You are viewing a plain text version of this content. The canonical link for it is here.
Posted to solr-user@lucene.apache.org by Tod <li...@gmail.com> on 2011/10/21 19:48:51 UTC
can solr follow and index hyperlinks embedded in rich text documents
(pdf, doc, etc)?
I have a feeling the answer is "no" since you wouldn't want to start
indexing a large volume of office documents containing hyperlinks that
could lead all over the internet. But, since there might be a use case
like "a customer just asked me if it could be done?", I thought I would
make sure.
Thanks - Tod
Re: can solr follow and index hyperlinks embedded in rich text
documents (pdf, doc, etc)?
Posted by Tomás Fernández Löbbe <to...@gmail.com>.

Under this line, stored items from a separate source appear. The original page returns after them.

Relaxed structures: ScCuS2

In ScCuS2, every Cu atom was replaced by Li, Ag or Au. Each began in the structure of ScCuS2, and the atoms and the lattice relaxed within its symmetry.

ScCuS2 (P3m1), relaxed in HISS+SOC (our DFT code):
{"group": "P3m1", "cell": {"a": 3.736, "c": 6.09}, "sites": [["Cu", "1b", "1/3", "2/3", 0.4047], ["S", "1b", "1/3", "2/3", 0.7768], ["S", "1c", "2/3", "1/3", 0.2447], ["Sc", "1a", 0, 0, 0.9942]]}

ScCuS2 (P3m1), relaxed in optB88-vdW (CP2K):
{"group": "P3m1", "cell": {"a": 3.749, "c": 6.044}, "sites": [["Cu", "1b", "1/3", "2/3", 0.3974], ["S", "1b", "1/3", "2/3", 0.7747], ["S", "1c", "2/3", "1/3", 0.2516], ["Sc", "1a", 0, 0, 0.9967]]}

ScLiS2 (P3m1), relaxed in r2SCAN (our DFT code):
{"group": "P3m1", "cell": {"a": 3.733, "c": 6.479}, "sites": [["Li", "1b", "1/3", "2/3", 0.4165], ["S", "1b", "1/3", "2/3", 0.7846], ["S", "1c", "2/3", "1/3", 0.2286], ["Sc", "1a", 0, 0, 0.9907]]}

ScLiS2 (P3m1), relaxed in HSE06 (our DFT code):
{"group": "P3m1", "cell": {"a": 3.727, "c": 6.473}, "sites": [["Li", "1b", "1/3", "2/3", 0.4168], ["S", "1b", "1/3", "2/3", 0.7847], ["S", "1c", "2/3", "1/3", 0.2283], ["Sc", "1a", 0, 0, 0.9906]]}

ScLiS2 (P3m1), relaxed in HISS+SOC (our DFT code):
{"group": "P3m1", "cell": {"a": 3.725, "c": 6.465}, "sites": [["Li", "1b", "1/3", "2/3", 0.4181], ["S", "1b", "1/3", "2/3", 0.785], ["S", "1c", "2/3", "1/3", 0.227], ["Sc", "1a", 0, 0, 0.9902]]}

ScAgS2 (P3m1), relaxed in HISS+SOC (our DFT code):
{"group": "P3m1", "cell": {"a": 3.777, "c": 6.788}, "sites": [["Ag", "1b", "1/3", "2/3", 0.4343], ["S", "1b", "1/3", "2/3", 0.794], ["S", "1c", "2/3", "1/3", 0.2039], ["Sc", "1a", 0, 0, 0.9882]]}

ScAuS2 (P3m1), unstable to distortion according to a learned potential, relaxed in r2SCAN (our DFT code):
{"group": "P3m1", "cell": {"a": 3.781, "c": 6.675}, "sites": [["Au", "1b", "1/3", "2/3", 0.4401], ["S", "1b", "1/3", "2/3", 0.787], ["S", "1c", "2/3", "1/3", 0.2047], ["Sc", "1a", 0, 0, 0.9887]]}

ScAuS2 (P3m1), unstable to distortion according to a learned potential, relaxed in PBEsol (our DFT code):
{"group": "P3m1", "cell": {"a": 3.795, "c": 6.382}, "sites": [["Au", "1b", "1/3", "2/3", 0.4228], ["S", "1b", "1/3", "2/3", 0.788], ["S", "1c", "2/3", "1/3", 0.2148], ["Sc", "1a", 0, 0, 0.9948]]}

ScAuS2 (P3m1), unstable to distortion according to a learned potential, relaxed in r2SCAN+D3(BJ)-ATM (our DFT code):
{"group": "P3m1", "cell": {"a": 3.764, "c": 6.65}, "sites": [["Au", "1b", "1/3", "2/3", 0.4392], ["S", "1b", "1/3", "2/3", 0.7866], ["S", "1c", "2/3", "1/3", 0.2056], ["Sc", "1a", 0, 0, 0.9889]]}

ScAuS2 (P3m1), unstable to distortion according to a learned potential, relaxed in HISS+SOC (our DFT code):
{"group": "P3m1", "cell": {"a": 3.782, "c": 6.646}, "sites": [["Au", "1b", "1/3", "2/3", 0.4394], ["S", "1b", "1/3", "2/3", 0.7886], ["S", "1c", "2/3", "1/3", 0.2041], ["Sc", "1a", 0, 0, 0.9883]]}

ScAuS2 (P3m1), unstable to distortion according to a learned potential, relaxed in optB88-vdW (CP2K):
{"group": "P3m1", "cell": {"a": 3.784, "c": 6.705}, "sites": [["Au", "1b", "1/3", "2/3", 0.4386], ["S", "1b", "1/3", "2/3", 0.7886], ["S", "1c", "2/3", "1/3", 0.2034], ["Sc", "1a", 0, 0, 0.9897]]}
Relaxed structures: amorphous Si27As20Te53

A learned potential made each cell by melting and quenching, and DFT then relaxed it at 0 K.

A cell of the glass, with its volume free (20 As, 27 Si and 53 Te atoms), relaxed in r2SCAN+rVV10:
100
Lattice="14.8395 0 0 0 14.8395 0 0 0 14.8395" pbc="T T T"
Te 3.56 11.676 0.001
Te 9.473 14.71 0.05
Te 13.078 1.842 0.07
As 12.386 8.381 0.054
Si 3.469 14.234 0.148
Si 10.012 8.635 0.21
Te 13.126 12.643 0.297
Te 9.246 11.037 0.504
Te 10.81 2.953 1.243
Si 5.758 6.54 1.282
Te 6.507 8.943 1.387
Te 7.935 5.248 1.504
Te 6.265 1.824 1.71
As 12.522 4.953 1.76
Te 2.427 7.974 1.792
Si 11.171 12.014 1.769
Te 2.13 2.458 1.973
Si 4.025 0.67 2.131
Si 9.357 7.309 2.081
Si 3.949 11.751 2.498
Te 10.222 14.187 2.7
Te 3.957 6.031 3
As 5.962 12.941 2.988
Te 1.947 13.165 3.235
Te 11.282 6.499 3.5
Te 12.274 10.449 3.458
As 7.698 8.092 3.608
Te 13.573 1.175 3.882
As 4.354 9.845 3.895
Si 0.873 2.466 4.179
As 4.201 14.312 4.202
As 13.722 12.446 4.445
Te 8.493 10.37 4.621
Te 0.186 4.851 4.675
Si 6.119 11.289 4.715
Te 10.158 2.82 5.151
Te 0.616 8.959 5.356
Te 6.801 1.034 5.728
As 2.426 1.43 5.656
Te 11.469 12.982 5.738
Te 6.816 5.143 5.807
Si 2.901 9.968 5.763
Si 12.499 2.201 5.925
As 3.579 3.608 5.907
Si 14.755 11.22 6.278
Si 9.092 4.572 6.732
Si 5.742 3.068 6.831
As 13.588 4.18 6.788
As 5.776 12.223 6.883
Te 2.208 12.102 6.965
Te 10.596 6.544 7.096
Te 4.139 8.403 7.301
Te 8.335 12.533 7.467
Te 12.306 0.119 7.553
Si 8.033 0.158 7.788
Te 1.073 0.861 7.79
Te 2.577 4.667 8.07
Si 0.491 3.269 8.186
Si 5.598 10.226 8.221
Te 13.316 11.32 8.333
As 10.023 1.437 8.404
Te 7.758 9.131 8.917
Te 13.479 7.387 9.02
Si 6.282 2.857 9.14
Te 8.595 3.947 9.162
Te 4.384 14.823 9.265
As 12.082 3.657 9.58
As 11.329 6.11 9.621
Si 6.772 0.647 9.656
Te 0.618 10.387 9.902
Te 5.714 6.348 10.329
Te 4.747 11.118 10.439
Te 14.508 3.473 10.551
Si 10.073 0.892 10.797
Si 5.367 3.946 11.014
Si 7.119 10.483 10.997
Te 10.511 9.125 11.393
Te 8.879 12.291 11.415
Te 11.965 14.16 11.517
Si 3.597 0.627 11.58
As 7.964 0.053 11.654
Te 14.17 6.828 11.727
Te 1.533 14.048 11.717
Te 10.831 3.111 11.832
Te 3.082 3.152 11.812
Te 14.169 10.931 12.274
Si 5.235 7.582 12.514
Te 2.914 8.587 12.501
Si 12.762 8.807 12.577
Te 7.099 3.277 12.791
As 8.943 7.755 13.043
As 6.924 9.249 13.025
As 5.104 0.044 13.361
Si 11.882 14.599 14.042
As 4.765 5.851 14.101
Te 1.2 0.326 14.242
As 5.073 2.384 14.23
Te 0.656 5.311 14.179
Si 2.579 6.829 14.343
Te 11.552 5.928 14.401

A cell of the glass, with its volume free (20 As, 27 Si and 53 Te atoms), relaxed in r2SCAN+rVV10:
100
Lattice="15.0082 0 0 0 15.0082 0 0 0 15.0082" pbc="T T T"
Te 13.337 2.755 0.076
Si 5.948 13.021 0.117
Te 5.59 7.701 0.198
Si 0.613 1.677 0.424
As 7.941 14.251 0.545
Te 13.739 7.331 0.788
Te 12.89 11.568 0.928
Te 0.765 14.362 1.453
Te 2.091 3.193 1.788
As 13.22 13.943 1.948
Te 6.075 1.17 2.119
Si 8.369 2.21 2.142
As 5.498 3.788 2.296
Te 4.998 12.273 2.358
Te 10.473 0.857 2.592
Te 9.234 11.657 2.855
As 12.923 10.381 3.313
Te 7.84 4.229 3.53
Te 0.318 9.215 3.494
As 2.867 1.486 3.694
Te 5.252 8.887 3.914
Si 7.002 12.234 3.912
Si 13.415 12.673 4.01
Si 9.849 13.85 4.032
Te 14.169 2.468 4.06
As 12.748 6.07 4.162
Te 9.097 7.618 4.215
Te 4.248 3.526 4.622
Si 14.655 7.245 4.988
Te 0.7 12.773 5.025
Te 7.666 14.321 5.19
Si 1.187 1.762 5.449
As 1.567 5.997 5.368
Si 6.053 10.763 5.439
Si 12.861 4.061 5.494
Si 11.161 7.183 5.561
Te 11.73 13.529 5.7
Te 10.432 3.437 5.835
Te 5.359 6.973 5.924
Si 7.73 7.678 6.353
Te 11.859 9.446 6.488
Te 4.12 11.765 6.637
As 0.291 14.862 6.567
Si 14.071 8.323 6.961
Te 4.734 14.714 6.959
Te 7.774 10.068 7.144
Si 10.572 5.608 7.192
Te 6.307 2.312 7.35
Si 0.802 4.944 7.311
Te 2.305 2.935 7.467
Te 1.032 9.778 7.497
As 13.753 3.768 7.644
Te 8.47 6.28 8.324
Te 2.212 14.308 8.289
Si 12.335 5.338 8.72
Si 13.797 7.135 8.941
Te 11.605 0.234 9.299
Te 7.884 13.83 9.316
Si 6.908 1.159 9.448
Te 1.056 6.158 9.559
Te 4.844 4.965 9.686
Si 0.188 10.161 9.836
Te 14.87 12.656 10.037
Te 5.227 8.747 10.344
Te 13.023 8.977 10.432
Te 4.1 12.5 10.476
Te 8.242 2.835 10.85
Te 8.638 10.11 10.824
Te 10.878 11.75 10.808
Si 9.907 14.106 10.772
Te 4.837 0.999 10.923
Te 13.7 1.128 10.912
Te 11.559 4.471 10.965
Si 5.749 3.28 11.355
As 1.464 9.174 11.55
Si 3.584 10.246 11.509
As 4.152 6.698 11.559
Te 1.113 3.267 11.903
As 13.241 5.945 12.319
Te 8.298 6.399 12.41
Si 0.706 12.817 12.436
Si 3.099 12.836 12.812
As 10.136 0.001 12.968
Si 8.704 8.814 13.037
Si 5.893 6.309 13.129
As 14.281 14.684 13.089
As 1.375 1.055 13.28
Te 0.167 10.531 13.436
As 6.171 11.383 13.419
Si 14.529 4.377 13.545
As 7.905 0.868 13.626
Te 5.176 3.945 13.709
As 3.796 10.747 13.818
Te 11.078 8.921 13.944
Te 9.653 12.751 14.222
As 11.767 6.389 14.265
Te 4.117 14.604 14.339
Te 0.969 6.145 14.64
Te 8.91 3.025 14.822
As 7.3 9.653 14.838

A cell of the glass, with its volume free (20 As, 27 Si and 53 Te atoms), relaxed in r2SCAN+rVV10:
100
Lattice="15.0051 0 0 0 15.0051 0 0 0 15.0051" pbc="T T T"
Si 2.178 6.758 0.1
Te 10.284 0.133 0.185
Te 7.716 7.553 0.49
Si 0.848 12.861 0.905
Si 14.325 14.686 0.893
Si 4.115 7.705 0.981
As 12.223 13.601 1.016
Te 0.06 7.614 1.121
Te 9.042 4.866 1.17
Te 3.373 10.128 1.369
Te 10.259 10.438 1.662
Te 2.874 13.864 2.078
Te 7.012 0.279 2.198
Si 8.079 11.614 2.199
Te 14.581 11.279 2.403
Si 1.241 9.395 2.522
Te 10.355 2.587 2.792
Te 14.607 1.091 2.963
Te 5.152 6.934 3.019
As 8.898 13.676 3.038
Si 8.584 5.304 3.636
Te 14.817 4.839 3.708
Te 12.689 8.502 3.661
Si 8.037 1.896 3.799
As 1.004 14.067 3.926
Te 6.492 3.869 3.962
Te 6.65 10.537 4.038
Te 8.54 7.776 4.092
Si 14.563 7.16 4.696
As 1.641 8.37 4.723
Te 10.524 4.412 4.972
Te 5.526 12.905 4.975
Si 7.961 13.521 5.273
Te 4.334 1.127 5.393
Te 3.256 4.89 5.655
Si 2.015 0.188 5.756
Si 0.849 4.157 5.911
As 12.286 10.031 5.853
Te 13.465 12.416 6.036
Te 8.552 0.853 6.051
Te 5.641 7.215 6.549
Te 9.853 7.549 6.523
As 9.181 11.868 6.565
Si 0.773 1.953 6.711
As 13.407 6.668 6.694
As 1.166 9.444 6.983
Te 13.293 1.659 7.097
Si 3.99 2.982 7.157
Si 13.873 8.918 7.259
Si 0.482 11.71 7.344
Te 2.41 13.343 7.455
Si 7.683 8.093 7.731
As 0.119 5.347 7.862
Te 7.106 10.665 7.937
Te 6.112 3.44 8.446
Te 10.19 13.246 8.502
Si 13.457 3.755 8.56
Si 5.62 5.894 8.709
Te 6.003 14.387 8.694
Te 2.196 2.31 8.801
Te 11.203 4.844 8.872
Te 12.998 9.871 9.445
Te 9.522 1.792 9.533
Te 3.335 6.468 9.56
As 0.187 11.307 9.741
Si 8.33 14.552 9.711
Te 7.568 6.94 9.972
Te 14.163 13.616 10.392
Te 7.855 10.883 10.514
Te 14.018 2.635 10.735
As 11.9 6.61 10.716
Te 14.461 6.892 11.028
Si 5.525 13.678 11.09
Te 4.699 11.374 11.742
Si 9.428 2.169 12.022
Si 3.357 5.837 11.998
As 7.757 13.899 11.974
Te 3.629 0.015 12.106
Si 14.813 4.614 12.119
As 2.049 3.914 12.582
Te 9.213 4.619 12.648
Te 10.731 11.99 12.612
Te 11.521 1.102 12.887
Te 7.237 1.362 12.896
Si 11.524 5.632 12.852
Te 2.346 7.962 12.875
Si 14.532 13.397 12.885
As 5.513 5.552 13.04
As 9.049 8.495 13.338
As 3.475 12.863 13.604
Te 0.059 0.743 13.742
As 1.194 11.901 13.732
As 5.519 7.855 14.01
Te 11.434 7.813 14.121
As 12.866 12.091 14.14
Te 13.37 4.54 14.21
Si 9.342 10.674 14.304
Te 7.048 11.661 14.886
Te 4.767 3.97 14.973
As 2.18 4.349 14.986

A cell of the glass, with its volume free (20 As, 27 Si and 53 Te atoms), relaxed in r2SCAN+rVV10:
100
Lattice="14.8385 0 0 0 14.8385 0 0 0 14.8385" pbc="T T T"
Te 3.504 8.705 0.225
Te 6.019 10.915 0.886
Te 12.461 11.671 0.879
Te 4.753 0.304 1.034
Te 2.453 6.225 0.985
Te 13.948 0.6 1.111
Te 1.748 12.28 1.107
Si 6.339 2.262 1.244
Si 1.409 9.739 1.228
Te 8.837 1.763 1.378
As 11.032 4.419 1.399
Te 13.158 6.042 1.395
As 6.226 8.389 1.707
Si 14.298 13.065 1.878
As 8.663 8.099 2.172
Te 2.125 3.187 2.503
As 9.29 10.459 2.553
Si 11.668 10.421 2.942
As 10.662 13.987 3.218
Si 2.265 6.949 3.399
Te 5.954 3.12 3.566
Te 12.634 8.232 3.62
As 1.203 9.132 3.569
Si 8.477 2.785 3.672
Te 9.802 4.98 3.668
Si 5.274 8.795 3.91
Te 3.45 10.521 3.943
As 1.056 1.285 4.096
Si 1.269 4.922 4.142
Te 6.447 13.151 4.155
Te 13.591 4.541 4.312
Si 11.967 12.277 4.377
Te 14.402 12.896 4.379
Te 3.368 0.051 4.474
As 4.311 6.749 4.684
Si 8.787 14.071 4.739
Te 11.463 1.045 4.894
Si 8.949 10.237 4.891
Si 6.785 9.56 5.544
As 8.952 1.464 5.622
As 2.505 4.19 6.019
Te 10.43 8.53 6.129
Si 9.337 12.257 6.071
Si 1.016 2.347 6.266
Si 6.053 11.704 6.276
As 8.145 5.732 6.732
As 3.279 7.833 6.726
Te 5.984 4.316 6.789
Te 13.606 3.271 6.867
Te 11.668 12.179 6.89
Si 3.717 14.629 6.998
Si 7.424 7.992 7.238
Te 3.758 12.044 7.343
Si 2.082 5.876 7.61
Te 14.526 6.738 7.811
Te 1.499 0.561 7.996
Te 5.704 0.761 8.035
Te 0.175 11.002 7.961
Te 7.804 12.093 8.036
As 9.145 9.043 8.501
Te 5.21 7.845 8.616
Te 10.32 3.029 8.847
Si 8.841 5.117 8.955
Si 5.299 5.263 8.989
Si 14.836 8.811 9.257
Te 2.977 4.781 9.75
Te 12.968 14.373 9.695
Te 10.26 6.985 9.788
Si 14.574 12.385 10.04
Te 5.381 12.974 10.223
Te 7.011 4.609 10.675
Te 12.792 9.061 10.746
Te 14.747 3.032 10.767
Te 1.944 8.405 10.791
Te 7.9 14.281 10.866
Te 1.912 13.365 10.956
Te 9.77 12.219 11.104
Te 9.746 2.264 11.433
As 4.826 10.628 11.532
Si 13.618 0.978 11.709
Te 4.449 1.237 11.732
As 13.812 11.165 11.904
As 12.991 4.31 12.304
Si 1.022 10.072 12.464
As 2.864 11.645 12.83
As 11.897 2.173 12.943
Te 6.866 7.884 13.054
Si 8.676 11.335 13.184
Si 6.501 10.368 13.263
As 7.527 0.158 13.429
Te 3.59 3.218 13.444
Te 0.177 14.554 13.44
As 5.198 14.177 13.476
Te 10.446 9.592 13.685
Te 9.702 5.466 14.172
Te 6.062 4.038 14.316
Te 14.646 8.808 14.348
Te 14.375 4.029 14.509
Si 8.898 7.828 14.63
Te 8.916 13.277 14.794

A cell of the glass, with its volume free (20 As, 27 Si and 53 Te atoms), relaxed in r2SCAN+rVV10:
100
Lattice="14.9648 0 0 0 14.9648 0 0 0 14.9648" pbc="T T T"
Te 6.991 11.514 0.062
Te 13.278 3.119 0.181
Te 6.327 6.33 0.208
Te 9.998 8.949 0.279
Si 2.651 1.156 0.48
Si 0.491 4.145 0.889
Te 10.771 12.73 0.918
As 10.191 5.298 0.977
Te 0.305 6.704 0.976
Te 8.375 3.491 1.107
Te 14.633 11.074 1.067
Te 5.052 1.42 1.305
Te 7.984 9.783 2.032
Te 3.086 8.772 2.367
Te 1.166 0.983 2.469
Te 9.993 1.652 2.561
Te 12.237 3.109 2.813
As 3.352 4.732 2.793
As 1.11 3.56 3.125
Te 4.866 10.834 3.107
Te 9.984 6.805 3.197
Si 13.821 11.471 3.425
Te 7.111 13.485 3.395
Si 5.317 0.356 3.605
Te 11.804 10.002 3.588
Te 0.052 6.754 3.745
Si 2.583 6.793 3.915
As 13.526 13.68 4.353
As 8.467 5.117 4.492
Te 6.367 2.334 4.778
Si 4.318 3.879 4.787
Te 10.988 13.899 4.815
Te 0.854 10.975 4.917
Te 3.518 14.399 5.101
Te 6.892 7.104 5.221
Si 10.877 11.461 5.42
As 8.657 10.615 5.728
Si 7.043 12.42 5.732
As 12.129 5.224 5.934
Te 5.109 10.743 5.955
Si 5.109 5.61 6.133
Te 2.503 3.005 6.28
Si 14.238 12.429 6.262
Te 3.115 7.174 6.372
Te 13.776 1.801 6.47
Si 9.82 4.828 6.472
As 7.238 14.533 6.906
Si 4.897 0.058 7.168
Te 9.613 2.414 7.221
Te 11.606 7.491 7.225
Te 12.393 11.098 7.42
Si 12.889 3.815 7.714
Si 4.361 2.332 7.843
As 0.502 13.771 7.761
Te 5.967 4.31 8.123
As 9.398 6.44 8.215
Te 8.934 10.635 8.354
Si 13.656 0.237 8.484
As 3.852 13.496 8.725
Te 0.037 4.499 8.919
Te 6.23 10.534 8.921
Te 11.419 14.252 8.969
Te 14.432 8.588 9.132
As 11.256 2.88 9.187
Te 7.715 14.5 9.502
As 2.031 8.96 9.635
As 0.066 12.364 9.744
Si 10.436 5.006 9.802
Si 5.856 12.899 9.825
Te 3.308 2.364 10.139
Si 14.094 6.376 10.318
As 2.148 11.274 10.531
Si 3.054 14.863 10.527
As 14.291 1.143 10.664
Si 0.821 14.271 10.989
Te 4.264 5.992 11.275
Te 8.514 4.549 11.402
As 12.104 5.618 11.38
Si 2.474 7.727 11.678
Te 11.058 7.963 11.785
Te 12.361 14.604 11.843
Te 7.293 8.686 11.947
Te 9.897 11.542 11.939
Te 5.431 12.467 12.264
Si 8.9 6.823 12.413
Te 12.681 11.131 12.403
Te 0.366 6.635 12.52
As 4.343 14.83 12.582
Te 0.885 11.044 12.876
Si 5.451 7.393 13.03
Si 0.816 13.613 13.223
Te 8.28 14.958 13.247
Te 10.617 1.418 13.337
Te 3.586 9.01 13.554
Si 9.069 12.64 14.045
Te 2.131 3.265 14.097
As 13.9 14.526 14.293
As 2.845 13.999 14.385
Si 12.938 12.408 14.633
Si 8.785 6.781 14.721

A cell of the glass, with its volume free (20 As, 27 Si and 53 Te atoms), relaxed in r2SCAN+rVV10:
100
Lattice="14.7565 0 0 0 14.7565 0 0 0 14.7565" pbc="T T T"
Te 1.994 10.203 0.139
Si 0.606 5.748 0.153
As 11.448 5.023 0.333
Si 6.743 2.43 0.564
Te 6.582 6.18 0.574
As 7.705 10.555 0.831
Si 7.462 0.227 0.899
Te 14.737 8.286 0.853
Te 11.313 7.526 1.261
As 8.015 4.194 1.599
Si 0.773 0.928 1.911
Te 13.643 2.542 1.945
Te 10.14 10.889 1.852
Te 0.143 13.219 1.861
As 1.209 4.48 2.066
Te 4.88 2.258 2.304
Te 3.315 6.457 2.298
Te 6.155 11.77 2.58
Te 9.864 2.038 2.791
Si 7.607 13.812 2.929
Te 11.507 14.587 3.236
As 0.636 8.2 3.434
Si 9.662 12.81 3.416
Si 6.702 3.52 3.564
Si 0.274 5.846 3.791
Si 11.639 7.331 3.819
As 1.62 1.692 3.997
Te 1.817 12.371 3.998
Te 7.834 8.47 4.16
Te 12.672 5.113 4.37
Te 13.187 9.215 4.483
Si 3.742 6.045 4.741
As 6.701 0.122 4.814
Te 3.351 14.618 4.758
As 8.235 2.095 4.873
Si 5.473 4.535 5.288
Si 9.822 7.456 5.343
Te 13.705 13.332 5.343
Si 14.723 0.932 5.553
As 4.209 8.273 5.553
Te 5.32 11.633 5.774
Te 9.547 11.876 5.76
As 12.516 1.86 5.937
Te 1.597 5.246 5.85
Te 9.194 5.074 5.991
Si 6.492 7.839 6.163
Si 7.392 13.093 6.241
Te 4.55 2.533 6.447
As 6.809 5.603 6.965
As 12.131 14.526 7.205
Te 10.807 8.421 7.393
Te 1.709 11.512 7.485
Te 1.258 0.886 7.74
Te 12.941 3.685 7.798
As 3.586 7.787 7.881
Si 4.173 11.613 8.043
Te 7.226 9.154 8.272
Te 14.37 7.734 8.357
Si 1.718 9.134 8.419
As 7.493 13.185 8.625
Te 12.395 11.136 8.739
Si 13.83 0.171 8.823
Te 4.951 14.01 8.834
Te 8.835 0.712 8.885
Si 4.837 9.515 8.928
Te 6.754 2.431 9.387
Te 12.726 2.081 10.059
Te 14.008 12.973 10.362
As 9.804 8.293 10.522
Si 0.424 7.656 10.738
Te 2.908 1.779 10.841
Te 10.888 5.885 10.768
As 1.869 9.526 10.759
Si 11.742 9.799 10.808
Te 1.386 5.346 11.044
As 4.223 8.806 11.098
Te 6.773 5.759 11.201
Si 4.255 14.543 11.366
Te 6.996 11.562 11.709
Si 7.217 3.331 11.76
Te 2.884 12.565 12.185
Te 13.344 8.486 12.318
Si 4.694 10.76 12.356
Te 10.916 11.562 12.426
As 6.27 0.278 12.524
Te 0.427 0.809 12.678
Te 9.526 2.744 12.703
Si 10.039 5.198 13.083
Te 9.12 8.656 13.136
As 5.523 2.558 13.244
Si 8.045 6.395 13.29
Te 13.519 4.922 13.441
Te 2.66 5.843 13.446
Te 13.254 11.791 13.869
Si 7.464 12.424 14.081
Te 9.39 14.054 14.265
Te 13.081 14.558 14.291
Te 4.692 9.588 14.65
As 5.607 13.813 14.611
Te 2.324 1.403 14.722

Hi Tod, Solr doesn't actually crawl, If you need to feed Solr with that kind
of information you'll have to use some crawling tool or implement that
yourself.
Regards,
Tomás
On Fri, Oct 21, 2011 at 2:48 PM, Tod <li...@gmail.com> wrote:
> I have a feeling the answer is "no" since you wouldn't want to start
> indexing a large volume of office documents containing hyperlinks that could
> lead all over the internet. But, since there might be a use case like "a
> customer just asked me if it could be done?", I thought I would make sure.
>
>
> Thanks - Tod
>